Rabbi Jonathan Sacks imagines the moment when the Israelites were about to go free. Moses gathered the people and gave them instructions. It was, according to Rabbi Sacks, an epic moment – a time for a speech that be remembered for generations.
Moses could have talked about freedom or the end of the journey – the land flowing with milk and honey. But instead, he spoke about children.
At the moment when the people were about to gain their freedom, Moses talked about the distant future, and the duty to pass on memories to generations yet unborn. He told the Israelites that they were to become a nation of teachers.
“What Moses taught,” writes Sacks, “and what the Jewish people came to discover, is that you achieve immortality not by building pyramids or statues, but by engraving your values on the hearts of your children, and they on theirs, so that our ancestors live on in us and we in our children, and so until the end of time.”
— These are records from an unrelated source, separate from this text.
crystal, space group, system, method, remark, result
BaMg3O4 (barium magnesium oxide), P41212, -, ML-r2SCAN, without LO-TO splitting, highest zone-center phonon frequency 688 cm-1
C12H11FeNO5S, P-1, -, ML-HSE06, -, predicted band gap 3.5 eV
Zn0.125Cd0.875S0.1875Se0.8125/HgCdSe (6.25% Hg) grown on GaSb(001), -, -, ML-HSE06 + spin-orbit coupling, this method failed a lab check, electron barrier from the first layer into the second -0.2 eV
tetragonal bismuth oxyfluoride (001)/monoclinic Y2MoO6 (010) stack, -, -, ML-r2SCAN+rVV10, this method failed a lab check, work of separation 1.2 J/m²
Sc5ZrZn6 intermetallic, Cmmm, (0 1 0)-oriented surface, ML-r2SCAN, -, work function 3.9 eV
MnP2SeO7, P-1, "neutral P vacancy, P-rich", ML-r2SCAN+U, -, formation energy 9.8 eV
"amorphous ZrCN (atomic ratio Zr:C:N = 15:79:6, ρ = 1.827 g/cm³)", -, -, ML-r2SCAN+rVV10, a learned potential made the glass, Young's modulus 147 GPa
trigonal GST (0001) with a B2 thorium monotelluride (100) overlayer, -, -, ML-r2SCAN+rVV10 with HSE06 band edges, this method failed a lab check, electron barrier 0.0 eV
Zr2WO6 (zirconium tungsten oxide), P42/nmc, -, ML-r2SCAN+U, without LO-TO splitting, highest zone-center phonon frequency 769 cm-1
Ru2B3 on GaSb(110), -, -, ML-r2SCAN, -, interface energy 1.0 J/m²
NaMo6Se8 (sodium molybdenum selenide), P1, (-2 1 1)-oriented surface, ML-r2SCAN, -, adsorption energy of CO by r2SCAN -1.2 eV
"amorphous W–B–Al–O (18.5 at.% W, 5.8 at.% B, 4.6 at.% Al and 71.1 at.% O)", -, -, ML-r2SCAN with HSE06's shift, a learned potential made the glass; this method failed a lab check, predicted Tauc gap 4.2 eV
LaZn6Ge3Sb6Te3, R-3, -, ML-HSE06, -, predicted band gap 0.3 eV
SrRh2InSi (strontium rhodium indium silicide), P4/nmm, -, ML-r2SCAN, -, plasma frequency 4.1 eV
amorphous AsSbSeS (atomic ratio As:Sb:Se:S = 14:46:30:10), -, -, ML-r2SCAN+rVV10, a learned potential made the glass, formation energy -0.1 eV/atom
cubic calcium oxide (100)/tetragonal magnesium fluoride (110) heterojunction, -, -, ML-r2SCAN+rVV10 with HSE06 band edges, -, valence offset (film less substrate) 5.2 eV
"amorphous Al–Si–Ti–O (19 at.% Al, 14.6 at.% Si, 2.9 at.% Ti and 63.5 at.% O)", -, -, ML-r2SCAN, a learned potential made the glass, formation energy -3.0 eV/atom
Ca2GaSn intermetallic, P21/m, (0 0 1)-oriented surface, ML-r2SCAN, -, adsorption energy of O by r2SCAN -1.5 eV
"amorphous ZrSiBN (atomic ratio Zr:Si:B:N = 16:44:20:20, ρ = 2.835 g/cm³)", -, -, ML-r2SCAN, a learned potential made the glass, static dielectric constant 19
ordered ZnTe0.8S0.2(0 1 0), Imm2, from the bulk band edges, ML-r2SCAN+rVV10, -, ionization energy 5.3 eV
non-crystalline Ga0.14As0.42S0.44, -, -, ML-r2SCAN+D3, a learned potential made the glass, formation energy -0.2 eV/atom
Ba0.5Ca0.5HfO3/BiAl0.25Sc0.75O3 grown on GdScO3(001), -, -, an ML model of a dielectric-dependent hybrid + spin-orbit coupling, this method failed a lab check, electron barrier from the first layer into the second -1.2 eV
"monoclinic zinc metasilicate (100)/cubic germanium (111) heterojunction, lattice match 3", -, -, ML-r2SCAN+rVV10 with HSE06 band edges, -, valence offset (film less substrate) -3.5 eV
"amorphous BiGeCH (atomic ratio Bi:Ge:C:H = 11:24:59:6, ρ = 2.272 g/cm³)", -, -, ML-r2SCAN+rVV10, a learned potential made the glass, formation energy 0.4 eV/atom
MgPd8P2 (magnesium palladium phosphide), C2/m, -, ML-r2SCAN, -, predicted band gap 0.0 eV
Sr3Ru2O7, Ccce, "O migration by the vacancy mechanism, path: the easiest", ML-r2SCAN on a learned potential's paths, -, migration barrier 1.7 eV
Ca2MnIr3As4 (calcium manganese iridium arsenide), P-4m2, "iridium–manganese anti-site defect pair, charge: 0", ML-r2SCAN, -, energy to exchange two nearby atoms 0.1 eV
ThSiS4, I41/acd, Si vacancy, ML-r2SCAN with HSE06 band edges, further charges may be stable, transition level above valence band (+1/0) 1.2 eV
Y6Se3P2Te, C2/m, -, ML-r2SCAN, -, plasma frequency 3.4 eV
Fm-3m Xe(100) on P212121 Ag2SiO3(001), -, -, ML-r2SCAN+rVV10, this method failed a lab check, work of separation 0.3 J/m²
scandium (0001)/lanthanum indate (010) (orthorhombic perovskite type) interface, -, -, ML-r2SCAN+rVV10 with HSE06 band edges, -, electron barrier 0.8 eV
Y2RhSi3, P6/mmm, -, ML-r2SCAN, -, plasma frequency 3.2 eV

rhombohedral Rb8AuI4Cl3 in R-3m, (10-11)-oriented surface, from the bulk band edges
functional: ML-HSE06
valence band maximum below the vacuum level: 5.43 eV

AlLu/amorphous ZrO2 gate stack, interfacial oxygen 7 nm⁻²
functional: ML-r2SCAN
remark: a learned potential made the glass; this method failed a lab check
effective work function: 3.51 eV

Al0.6875In0.3125P/Al0.1875In0.8125As interface on a (110) GaAs0.5625P0.4375 substrate
functional: ML-HSE06+SOC
remark: this method failed a lab check
barrier height for holes going from In0.3125Al0.6875P to In0.8125Al0.1875As: -1.13 eV

tetragonal CsSr3AuC8 in P4/mmm
functional: ML-r2SCAN
isotopically pure average lattice thermal conductivity at 300 K (r2SCAN, BTE): 2.86 W/(m·K)

orthorhombic YTc4Si2 in Cmmm
functional: ML-PBEsol
electron-phonon resistivity at 300 K: 30.4 μΩ cm

BiNb on amorphous HfO2
functional: ML-r2SCAN
remark: a learned potential made the glass
W_sep (unrelaxed): 0.23 J/m^2

amorphous hafnium aluminum zirconium oxide (Al/(Hf+Al+Zr) = 0.38, Zr/(Hf+Al+Zr) = 0.1)
functional: ML-r2SCAN+rVV10
remark: a learned potential made the glass
mass per unit volume: 7.16 g/cm3

a-Ge-Se-S (25 at.% Se and 12 at.% S, balance Ge)
functional: ML-r2SCAN+D3
remark: a learned potential made the glass
formation energy per atom (ΔEf): -0.05 eV atom⁻¹

rhombohedral HeB12 in R-3m, (10-17)-oriented surface, from the bulk band edges
functional: ML-HSE06
valence band maximum below the vacuum level: 5.69 eV

ZrTe3 on Si(111), with segregated Be
functional: ML-r2SCAN with HSE06 band edges
remark: this method failed a lab check
Schottky barrier to the conduction band: 0.50 eV

amorphous silicon tantalum lanthanum oxide (Ta/(Si+Ta+La) = 0.16, La/(Si+Ta+La) = 0.16)
functional: ML-HSE06
remark: a learned potential made the glass
predicted band gap (tail states included): 5.43 eV

orthorhombic Ba2LuGaSe5 in Cmc2_1
functional: ML-r2SCAN
predicted band gap: 1.50 eV

orthorhombic YMgPO2N2 in Pnma, at 300 K
functional: ML-r2SCAN
isotopically pure lattice thermal conductivity: 7.6 W/(m·K)

SrTiO3/SrSnO3 on CaHfO3(001)
functional: an ML model of a dielectric-dependent hybrid+SOC
remark: this method failed a lab check
barrier height for electrons going from SrTiO3 to SrSnO3: 0.04 eV

orthorhombic TlGaO2 in Pna2_1, (110)-oriented surface
functional: ML-r2SCAN
valence band maximum below the vacuum level: 5.36 eV

monolayer Sb2Te3 on Ni(110)
functional: ML-r2SCAN+rVV10
Wad (unrelaxed): 2.78 J/m^2

Ag2NbO4 in Fddd
functional: ML-r2SCAN
plasma frequency: 1.20 eV

amorphous Si74H14N4C8 at 2.010 g/cm³
functional: ML-r2SCAN+rVV10
remark: a learned potential made the glass
formation energy per atom (E_form): 0.20 eV atom⁻¹

hexagonal Mg2Ti3O8 in P6_3mc, F_O defect
functional: ML-HSE06
remark: further charges may be stable
ε(0/+1) − Ev: 3.72 eV

monoclinic SrYO3 in P2_1/c, (100)-oriented surface
functional: ML-r2SCAN
valence band maximum below the vacuum level: 4.39 eV

YCdInSe3 in Cmcm
functional: ML-HSE06
clamped-ion dielectric permittivity ε(∞): 7.74

monoclinic Ir2Zn9 in P2_1/c
functional: ML-r2SCAN
remark: without LO-TO splitting
maximum zone-center phonon frequency (no LO-TO splitting): 252 cm⁻¹

orthorhombic YTl3BIr5 in Imm2, (010)-oriented surface
functional: ML-r2SCAN
work function: 4.00 eV

BaMoO4 in I41/a, Nb on Mo's site
functional: ML-r2SCAN with HSE06 band edges
remark: further charges may be stable
ε(-1/0) − Ev: 1.73 eV

tetragonal GeSi2N4 in I-42d
functional: ML-r2SCAN
effective mass of electrons: 0.47 m_0

trigonal BaCa2Al3Si6 in P-3m1
functional: ML-r2SCAN
electron-phonon resistivity at 300 K: 38.9 μΩ cm

tetragonal TiCu3 in P4/nmm, (001)-oriented surface
functional: ML-r2SCAN
r2SCAN Ead(OH): -0.77 eV

tetragonal RhAsO4 in I4_1/amd
functional: ML-r2SCAN
ε(0): 9.8

Cu2MgSiSe4(110)/Ta2O5(111) heterointerface
functional: ML-r2SCAN+rVV10 with HSE06 band edges
barrier height for holes going from Cu2MgSiSe4 to Ta2O5: 3.12 eV

amorphous Zr0.4Hf0.6O2/GaN heterojunction
functional: ML-r2SCAN with hybrid band edges
remark: a learned potential made the glass; this method failed a lab check
electron barrier height: 1.61 eV

triclinic Li2NiF4 in P-1
functional: ML-r2SCAN+U and HSE06
ε(0): 5.85

rhombohedral HfMo3N4 in R-3m, (01-18)-oriented surface
functional: an ML model of the study of adsorption in HSE06+D4 (starting from r2SCAN's structures)
ΔE_ads(OH) at the HSE06-D4 level: -1.34 eV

Neural-network predictions for materials that may not exist (not first-principles results)

We ran ML-r2SCAN+rVV10 on rhenium(0001) on top of osmium dioxide (101) (remark: this method failed a lab check) and found that its work of separation is 3.39 J/m2.

We ran ML-r2SCAN+rVV10 on iron(110) on top of B-terminated aluminum diboride (0001) (remark: this method failed a lab check) and found that its work of separation is 4.63 J/m2.

When cadmium(0001) on top of lanthanum indate (100) is calculated with ML-r2SCAN+rVV10 (remark: this method failed a lab check), the work of separation is 0.80 J/m2.

We ran ML-r2SCAN+rVV10 on CuPd(110) on top of tantalum carbide (110) (remark: this method failed a lab check) and found that its work of separation is 3.98 J/m2.

When antimony(0001) on top of niobium monoboride (111) is calculated with ML-r2SCAN+rVV10 (remark: this method failed a lab check), the work of separation is 1.45 J/m2.

We ran ML-r2SCAN+rVV10 on Cu3Au(111) on top of ditantalum silicide (101) (remark: this method failed a lab check) and found that its work of separation is 3.52 J/m2.

When sodium(110) on top of lithium fluoride (001) is calculated with ML-r2SCAN+rVV10 (remark: this method failed a lab check), the work of separation is 0.19 J/m2.

When osmium(0001) on top of BaO-terminated barium zirconate (001) is calculated with ML-r2SCAN+rVV10 (remark: this method failed a lab check), the work of separation is 0.77 J/m2.

We ran ML-r2SCAN+rVV10 on platinum(001) on top of ditungsten carbide (101) (remark: this method failed a lab check) and found that its work of separation is 4.72 J/m2.

We ran ML-r2SCAN+rVV10 on silver(001) on top of calcium molybdate (001) (remark: this method failed a lab check) and found that its work of separation is 0.51 J/m2.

Passover is a time to tell our story, to pass our values down to our children. But more than that, it is a time to teach our children about hope.
The great lesson of Passover is that suffering ends. No matter how dark life is, no matter how much we suffer, we can always find hope. Tomorrow can be better than today.
Netivot Shalom, one of the last Chassidic masters, wrote:
The obligation of Passover is not just to remember the Exodus long ago, but to remember that God can bring us out even now. We remember the Exodus from Egypt in every prayer service, but on Passover, we do something different. We tell each other the story, and we remember that even now, God can bring us out of our narrow places.
Everyone has their own time when they can be redeemed, their own time when their fortunes can turn to the good. This is the truth that ia revealed at every Passover. Just as the entire people was redeemed, so every individual will find their time of redemption.
This, perhaps, is the greatest obligation of any parent: to speak to their children’ hearts, to teach them that the world is safe, that life can be trusted, and that eventually, we will find a way out of the narrow places in our lives. In their darkest moments, our children need to know that they, too, will be redeemed.
And so, each year, we gather at our seder tables, and we read the story of redemption. We go from degradation to hope, and finally to freedom. And finally, at the end, we say “Next year in Jerusalem,” a reminder that the world is not yet whole. But we have come a long way from Egypt. The world is better than it once was.
The past – with its suffering and its joy – gives us hope. If our people have come this far, then we can continue the journey. Our children can build a better world. And they will pass on our hopes and our values until the end of time.